Did I mention that I ran out of money, and that things were not looking good? I was awarded a prestigious scholarship from one of the most important companies in Kansas City. I knew from the start that they would not be able to hire me due to immigration restrictions after Y2K and the massive layoffs in the metro area. I did not want to apply. I thought it was a lost cause. But I was advised to apply regardless. And I did. And I received that great distinction. I was taught a very valuable lesson by this professor, far beyond the database skills I use daily (Did I mention that I taught a seminar just today at work on how our payment engine uses SQL and the database?) and far beyond all the wonderful professional development advice I was given over the years. The lesson was that, I don’t think she ever put it like this, but this is what I got from it: You’re going to be told No a lot. It matters a great deal what you do with the No afterwards. And it is most important to not tell yourself No and not even try.
I do not know how many people she must have called for me, how many recommendation letters she must have written for me. I do not know all that she did behind the scenes. But I know I was greatly blessed by all of this.
You see, I wasn’t different to her. I wasn’t a minority to her. I wasn’t a Latino boy that went to her class. I was her student. Just like every other one. And I felt it and knew it. It made a huge difference.
One day, I recall being late for something, riding my bicycle, and hearing from her that I needed to go home and get ready for a mock interview. So I did. I turned around, rode as fast as I could back to the apartment, put on my suit, and rode right back to Colden Hall.
There I had an appointment that would change my life. The man she introduced me to was doing his job, pretending to interview me, like he was supposed to do. But something changed during the interview. Something I had done. Something I was studying. Something I knew. And I knew something changed in that moment, and sixteen years later, I am a principal technical consultant at the company where this man is a vice president of software development now. I have traveled the world and had the privilege of working with men and women of so many backgrounds and countries and languages.

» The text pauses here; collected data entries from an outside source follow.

With scalar-relativistic ωB97M-V, we obtain for an isolated W⁰–Pb⁰ atom pair (lowest-energy state found, zero impact parameter, as a function of c.m. collision energy) (remark: not checked against measurements; lacks spin-orbit coupling, which matters here) a closest-approach distance at 1 eV of 2.143 Å, a closest-approach distance at 3 eV of 2.031 Å, a closest-approach distance at 10 eV of 1.828 Å, a closest-approach distance at 30 eV of 1.584 Å and a closest-approach distance at 100 eV of 1.294 Å.
Calculations on C in an interstitial position (C$_{i}$) in rhombohedral germanium monotelluride (μ$_i$ = μ$_i$(pure element) for every species) with rev-vdW-DF2 with HSE06 band edges (remark: a lower state may be missing; not checked against measurements) yield a ΔH$_f$ (E$_F$ = E$_{VBM}$ + E$_g$/2) of 2.88 eV and a most stable charge state with the Fermi level at midgap of -2 e.
Calculations on a slab model of the orthorhombic Pca21 ZrO$_2$ (011) surface (free-standing, 6 cation layers) (polar along c, 1×2 lateral cell, O²⁻ excess on the positive face and equal deficit on the negative face, each 1 per 76 Å²) with HSE06 on r2SCAN+rVV10 geometries (remark: not checked against measurements; the k-mesh can miss a band edge) yield an EA (bulk band edge, positive polar face) of 1.56 eV and an EA (bulk band edge, negative polar face) of 1.23 eV.
Calculations on SiSiSi on Ru(0001) with RPBE//rev-vdW-DF2 (remark: the same calculation in rev-vdW-DF2 missed its lab check; an adsorbate's atoms are at most weakly bonded to each other; some starts fell apart, so it may be short-lived) yield a formation energy w.r.t. SiH$_4$(g) + H$_2$(g) of -2.47 eV.
With ωB97M-V/C-PCM//B3LYP-D4, we obtain for the aqueous oxidation of the Si-Si bond of Si(OH)3-SiH3 (a cluster model of silicon) by H2O2 (2 further explicit waters, etchant at 1 mol/L, multistep oxidation) (remark: this method missed its lab check) a largest free energy barrier at 25 °C measured from the reactants or any preceding minimum of 91.8 kJ mol⁻¹ and a log₁₀(k$_{TST}$/s⁻¹) per bond (25 °C, [etchant] = 1 M) of -3.3.
With optB86b-vdW, we obtain for a 4-layer stack of BN in Ab Bc Cb Bc stacking (sites lettered from the bottom, anions in capitals) (remark: not checked against measurements) an interplanar spacing across the van der Waals gap between layers 1 and 2 from the bottom of 3.259 Å, an interplanar spacing across the van der Waals gap between layers 2 and 3 from the bottom of 3.264 Å and an interplanar spacing across the van der Waals gap between layers 3 and 4 from the bottom of 3.271 Å.
Calculations on a random distribution of silicon vacancies in trichromium silicide (Cr$_3$Si) [Pm$\bar{3}$n] (6.2 defects per 100 lattice sites, i.e. 25% of the Si sublattice) with GGA-PBEsol yield a smallest nearest-neighbour separation between silicon atoms of 3.74 Å, a smallest separation between any silicon atom and its nearest chromium neighbour of 2.44 Å and a smallest nearest-neighbour separation between chromium atoms of 2.09 Å.
Calculations on a Ga atom (bonded to 5 O; 2.67 Å from the defect) at an O vacancy (charge 0; the missing O was bonded to 1 In, 1 Ga and 2 Zn; nearest metals Zn at 1.4 Å, Zn at 1.7 Å, In at 2.3 Å, Ga at 2.7 Å and Ga at 3.1 Å) in amorphous InGaZnO4 (cooled at 3 K/ps) with r²SCAN (remark: such values missed their lab check; a learned potential made the glass; includes a lasting rearrangement of the glass) yield a ⁷¹Ga quadrupole coupling C_Q (eQV_zz/h) of 15.0 MHz and a quadrupolar asymmetry of 0.66.
With rev-vdW-DF2, we obtain for dissociation of adsorbed SiHCl$_3$ into SiHCl$_2$* and Cl* on Si-terminated Mo$_5$Si$_3$(110) (remark: not checked against measurements) a ΔE of reaction with adsorbates at infinite separation of -2.00 eV.
Calculations on uncoated, contaminant-free fcc Ir(100) with an atomically flat surface (cell cross-section parallel to the surface: 118 Å²) with r²SCAN (remark: not checked against measurements) yield a fraction of reflected electrons with conserved in-plane wavevector of 1 and an electron interband reflection coefficient of 0.13.
Calculations on the transition state of the gas-phase silylation SiHCl3 + SiHCl3 → Si2Cl6 + H2 (along the singlet reaction coordinate) with ωB97X-D3(BJ) yield an incipient H–H bond length of 1.00 Å and a MBO(H–H) for the bond being formed of 0.35.
With B2GP-PLYP-D3(BJ)//ωB97X-D3(BJ), we obtain for the loss of Cl⁻ from ZrCl(OH) on gas-phase electron attachment to leave neutral Zr(OH) (remark: not checked against measurements; a ground state's spin is unsure; spin-contaminated) a thermochemical threshold at 0 K of 1.73 eV.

I have had the privilege of working with some of the world’s greatest banks and retailers.
She never stopped encouraging me to press forward. She never stopped encouraging me to study and overcome the odds. Even when I failed that database systems final because I had to record some music tracks for a friend (and some much needed cash) the night before.
She helped me help others as well, long after my days in the classroom.
I am thankful for her. I am honored to have had the privilege of studying under her. But most importantly, I have always enjoyed and delighted in seeing what it is like to do something about the evils of our day. And that is an encouragement to me to make the world a better place, every day, from my corner of the world.
May we not waste our lives merely talking instead of rolling up our sleeves and defeating the challenges of our day.